My yoga teacher, Krishna, has taught me something more than asanas. A Malayalam speaker, he is not as fluent in English. Besides, he seems to be a reticent personality and is frugal with words. Ever since he started teaching me yoga four months ago, we must have barely spoken a few dozen full sentences to one another. And yet, without saying much, he manages to communicate extremely well.
Initially, if he had to teach me a step, he’d just get down on the floor and demonstrate it. Now, since I’ve learnt most of the poses, he has other means of communicating. He uses his eyes, and sometimes his hands — in and out, up and down — to indicate what I need to do next. Or he will shake his head, or mildly lift his chin.

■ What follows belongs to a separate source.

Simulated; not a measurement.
{"formula": "Sr2UO2N2", "space_group": "I4/mmm", "property": "relaxed structure and formation energy", "method": {"name": "r²SCAN", "program": "dft", "known_error": "On compounds of Pa to Cm in our tests, with or without rVV10, it missed over 50 measured formation enthalpies by 0.07 to 0.08 eV per atom and 147 volumes by 2.2% on average. Its competing phases and elements may have used any of our builds. Put on one zero, their energies agreed within 0.13 meV per atom in nine of ten, but about one magnetic run in fifty ended in another state."}, "notes": ["A learned potential took the relaxation's first steps, and DFT finished it. No distortion of lower symmetry was looked for, except any that an order of spins or orbitals brings, so the crystal may be unstable against one.", "The values with spin–orbit coupling rest on a further run, with no atom moved. All the others leave it out. With Pa to Cm we haven't tested the coupling's effect on the formation energy against measurement, and it can differ much between functionals and between programs.", "The hull is built from a list of measured and predicted phases of these elements, in the same method. Most of those were relaxed by a learned potential and then loosely by DFT, which in a few left the potential's cell as it was.", "In our tests the cohesive energies of Th to Cm missed by up to 1 eV per atom.", "Our list of phases has no other structure of this formula, so none was compared.", "In our tests against measurement, r²SCAN bound U₂N₃ too strongly, by 0.12 to 0.15 eV per atom, though it had UN's formation energy right.", "Uranium has no stable isotope, so this crystal is radioactive.", "The gap in r²SCAN is typically 20 to 30% too narrow, by our tests.", "With spin–orbit coupling a gap in r²SCAN is usually too narrow, so it needn't be nearer the real one than the gap without."], "values": {"formation_energy_eV_per_atom": -2.338, "energy_above_hull_meV_per_atom": 30, "cohesive_energy_eV_per_atom": 5.81, "band_gap_eV": 1.27, "gap_is_direct": true, "least_direct_gap_eV": 1.27, "density_g_per_cm3": 6.77, "volume_Å3_per_atom": 16.58, "magnetic_order": "none", "formation_energy_with_spin_orbit_eV_per_atom": -2.37, "band_gap_with_spin_orbit_eV": 0.86, "least_direct_gap_with_spin_orbit_eV": 1.08, "dimensions_of_bonding": 3, "is_polar": false, "nearest_neighbours_Å": {"U–N": 2.11, "U–O": 2.18, "Sr–O": 2.41}, "neighbours": {"Sr": "5 O (1 at 2.41 and 4 at 3.00 Å) and 4 N at 2.84 Å", "U": "4 N at 2.11 Å and 2 O at 2.18 Å [UN₄O₂ octahedron]", "O": "1 U at 2.18 Å and 5 Sr (1 at 2.41 and 4 at 3.00 Å)", "N": "2 U at 2.11 Å (180° apart) and 4 Sr at 2.84 Å"}, "shortest_distances_of_other_pairs_Å": {"Sr–U": 3.54, "Sr–Sr": 3.81}, "lowest_mixture_of_other_formulas": [{"formula": "SrO", "space_group": "Fm-3m", "share_of_atoms": 0.571, "formation_energy_eV_per_atom": -2.976, "structure_is_from": "the Materials Project"}, {"formula": "UN2", "space_group": "Fm-3m", "share_of_atoms": 0.429, "formation_energy_eV_per_atom": -1.558, "structure_is_from": "the Materials Project"}], "energy_above_that_mixture_meV_per_atom": 30}, "structure": {"cell": {"a": 4.227, "c": 12.993}, "sites": [["Sr", "4e", 0, 0, 0.3535], ["U", "2a", 0, 0, 0], ["O", "4e", 0, 0, 0.168], ["N", "4c", 0, 0.5, 0]], "relaxed_in": "r²SCAN", "before_relaxation": {"source": "a calculated one from the Alexandria database", "space_group": "I4/mmm", "cell": {"a": 4.265, "c": 13.018}, "sites": [["Sr", "4e", 0, 0, 0.3543], ["U", "2a", 0, 0, 0], ["O", "4e", 0, 0, 0.1677], ["N", "4c", 0, 0.5, 0]]}}, "notes_on_the_results": {"notes": ["Through its 5 O and 4 N, Sr shares faces with 5 Sr and 4 U, edges with 4 Sr, and corners with 8 Sr and 1 U. Through its 2 O and 4 N, U shares faces with 8 Sr, and corners with 2 Sr and 4 U (U–N–U 180°).", "The formation energy is relative to fcc Sr (ferromagnetic in r²SCAN, unlike the real metal; the moments lower that metal by about 8 meV per Sr atom), α-U, O₂ molecules and N₂ molecules.", "No moments survive from a start with parallel spins.", "The band gap is direct, at the zone-boundary point k = (0.5, 0.5, 0). Here k is in the reciprocal axes of the conventional cell."]}, "run_times": {"relaxation_and_ground_state": ["The learned potential PET-OMat, first guess at the structure, which DFT may not use (7 atoms): 7 s on 4 vCPUs (AMD EPYC).", "r²SCAN single point, 3 runs (7 atoms): from 8 s (72 k-points, spin-polarised) to 9 s (75 k-points) on 4 vCPUs (Intel Xeon), summing to 25 s.", "r²SCAN relaxation (7 atoms, 72 k-points, 9 steps): 38 s on 4 vCPUs (Intel Xeon).", "r²SCAN single point with band energies, 2 runs (7 atoms, 72 k-points): 8 s (bands at 60 k-points) and 8 s (bands at 4 k-points) on 4 vCPUs (Intel Xeon).", "r²SCAN+SOC single point with band energies (7 atoms, 75 k-points, bands at 8 k-points): 10 s on 4 vCPUs (Intel Xeon).", "r²SCAN+SOC single point with band energies (7 atoms, 75 k-points, with a search for the band edges over many further k-points): 5 s on 16 vCPUs (AMD EPYC).", "Together these used 7.7 vCPU-minutes."]}}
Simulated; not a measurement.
{"formula": "Sr2NF", "space_group": "Fd-3m", "property": "shifts of the vibrations at Γ with pressure", "method": {"name": "harmonic modes at Γ, from force constants by perturbation theory in r²SCAN, in cells with 2% less and more volume, with the shape and atoms relaxed", "program": "The DFT code, with our own scripts for the modes and their slopes", "known_error": "In our tests on 14 insulators without moments, half of 62 measured slopes, all under 10 cm⁻¹ per GPa, were met within 0.4, and nine in ten within 1.1."}, "notes": ["A Grüneisen parameter is −d ln ν/d ln V, and a slope is that times the frequency over the bulk modulus, both at zero pressure and 0 K.", "In our tests, two codes' Grüneisen parameters differed by up to 0.15 for lines above 170 cm⁻¹, and mostly by up to 0.4 for those from 90 to 150, and none under 90 was compared. For a line near 90 cm⁻¹ that pressure softens fast, they were −5.9 and −4.4.", "Polar modes are taken at their transverse frequencies.", "The remaining notes are on the crystal's structure and ground state.", "The gap in r²SCAN is typically 20 to 30% too narrow, by our tests."], "values": {"highest_mode_slope_cm-1_per_GPa": 6.5, "highest_mode_gruneisen_parameter": 0.87, "least_gruneisen_parameter_of_modes_from_50_cm-1": 0.16, "modes": [{"frequency_cm-1": 98, "symmetry": "T1g", "allowed_in": "neither Raman nor infrared", "gruneisen_parameter": 1.9, "slope_cm-1_per_GPa": 3.0, "kinetic_energy_and_motion": "Sr 100%"}, {"frequency_cm-1": 102, "symmetry": "T2u", "allowed_in": "neither Raman nor infrared", "gruneisen_parameter": 0.9, "slope_cm-1_per_GPa": 1.6, "kinetic_energy_and_motion": "Sr 94%"}, {"frequency_cm-1": 105, "symmetry": "T1u", "allowed_in": "infrared", "gruneisen_parameter": 5.3, "slope_cm-1_per_GPa": 8.9, "kinetic_energy_and_motion": "F 94%"}, {"frequency_cm-1": 108, "symmetry": "Eg", "allowed_in": "Raman", "gruneisen_parameter": 1.5, "slope_cm-1_per_GPa": 2.6, "kinetic_energy_and_motion": "Sr 100%"}, {"frequency_cm-1": 117, "symmetry": "T2g", "allowed_in": "Raman", "gruneisen_parameter": 1.4, "slope_cm-1_per_GPa": 2.7, "kinetic_energy_and_motion": "Sr 100%"}, {"frequency_cm-1": 129, "symmetry": "T1u", "allowed_in": "infrared", "gruneisen_parameter": 0.7, "slope_cm-1_per_GPa": 1.4, "kinetic_energy_and_motion": "Sr 95%"}, {"frequency_cm-1": 149, "symmetry": "A2u", "allowed_in": "neither Raman nor infrared", "gruneisen_parameter": 3.5, "slope_cm-1_per_GPa": 8.4, "kinetic_energy_and_motion": "F 79%, Sr 20%"}, {"frequency_cm-1": 155, "symmetry": "Eu", "allowed_in": "neither Raman nor infrared", "gruneisen_parameter": 3.7, "slope_cm-1_per_GPa": 9.3, "kinetic_energy_and_motion": "F 53%, Sr 47%"}, {"frequency_cm-1": 160, "symmetry": "T1u", "allowed_in": "infrared", "gruneisen_parameter": 3.5, "slope_cm-1_per_GPa": 8.9, "kinetic_energy_and_motion": "F 85%"}, {"frequency_cm-1": 167, "symmetry": "T2u", "allowed_in": "neither Raman nor infrared", "gruneisen_parameter": 2.7, "slope_cm-1_per_GPa": 7.3, "kinetic_energy_and_motion": "F 98%"}, {"frequency_cm-1": 194, "symmetry": "Eu", "allowed_in": "neither Raman nor infrared", "gruneisen_parameter": 1.26, "slope_cm-1_per_GPa": 3.9, "kinetic_energy_and_motion": "Sr 51%, F 46%"}, {"frequency_cm-1": 205, "symmetry": "A2u", "allowed_in": "neither Raman nor infrared", "gruneisen_parameter": 0.16, "slope_cm-1_per_GPa": 0.5, "kinetic_energy_and_motion": "Sr 80%, F 19%"}, {"frequency_cm-1": 212, "symmetry": "T2g", "allowed_in": "Raman", "gruneisen_parameter": 0.88, "slope_cm-1_per_GPa": 3.0, "kinetic_energy_and_motion": "Sr 100%"}, {"frequency_cm-1": 219, "symmetry": "A1g", "allowed_in": "Raman", "gruneisen_parameter": 0.79, "slope_cm-1_per_GPa": 2.8, "kinetic_energy_and_motion": "Sr 100%"}, {"frequency_cm-1": 268, "symmetry": "T2u", "allowed_in": "neither Raman nor infrared", "gruneisen_parameter": 1.37, "slope_cm-1_per_GPa": 5.9, "kinetic_energy_and_motion": "N 92%; stretches Sr–N"}, {"frequency_cm-1": 286, "symmetry": "T1u", "allowed_in": "infrared", "gruneisen_parameter": 1.39, "slope_cm-1_per_GPa": 6.4, "kinetic_energy_and_motion": "N 93%; stretches Sr–N"}, {"frequency_cm-1": 324, "symmetry": "Eu", "allowed_in": "neither Raman nor infrared", "gruneisen_parameter": 0.73, "slope_cm-1_per_GPa": 3.8, "kinetic_energy_and_motion": "N 97%; stretches Sr–N"}, {"frequency_cm-1": 442, "symmetry": "T1u", "allowed_in": "infrared", "gruneisen_parameter": 0.94, "slope_cm-1_per_GPa": 6.7, "kinetic_energy_and_motion": "N 93%; stretches Sr–N"}, {"frequency_cm-1": 466, "symmetry": "A2u", "allowed_in": "neither Raman nor infrared", "gruneisen_parameter": 0.87, "slope_cm-1_per_GPa": 6.5, "kinetic_energy_and_motion": "N 98%; stretches Sr–N"}], "bulk_modulus_GPa": 62}, "structure": {"origin_choice": 2, "cell": {"a": 10.644}, "sites": [["Sr", "32e", 0.2411, 0.2411, 0.2411], ["N", "16c", 0, 0, 0], ["F", "16d", 0.5, 0.5, 0.5]], "relaxed_in": "r²SCAN", "starting_structure": "a calculated one from the Open Quantum Materials Database"}, "ground_state": {"method": "r²SCAN", "program": "dft", "energy_above_hull_meV_per_atom": 0, "magnetic_order": "none"}, "notes_on_the_results": {"notes": ["A separate calculation of its harmonic spectrum, by frozen waves, found no imaginary mode at its own wavevectors."]}, "run_times": {"this_property": ["r²SCAN relaxation in a fixed cell, 3 runs (16 atoms, 5×5×5 k-mesh): from 7 s (1 step) to 10 s (3 steps) on 16 vCPUs (AMD EPYC), summing to 24 s.", "r²SCAN DFPT Γ-point phonons with their ground state, 3 runs (16 atoms, 4×4×4 k-mesh): 17 to 20 s each on 16 vCPUs (AMD EPYC), summing to 55 s.", "Together these used 21 vCPU-minutes."]}}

He may smile slightly — either in approval or mock reprimand. He claps once, softly, when I’ve held any pose enough.
After just a few weeks of communicating this way, along with the newfound sense of silence I had discovered inside me, I began to observe and enjoy this form of connecting with people. Without speaking out our minds, I noticed how humans and animals could still express entire volumes about ourselves. I noticed how a single look or glance could uplift or devastate; how a raised eyebrow or a twitch of the lips could embolden or disempower. I noticed how language was quite irrelevant most of the time. We all smile in the same language.
I marvelled at how oblivious I was to this form of communication. Though humans understand body language intuitively, we rarely realise how much we can say without speaking out loud. As a writer, especially, I am prone to relying on words to express myself. I’ve now realised what a limited world that can be.
A whole new dimension has opened itself up to me. Who knows what the next day, the next glance, the next nod is going to teach me?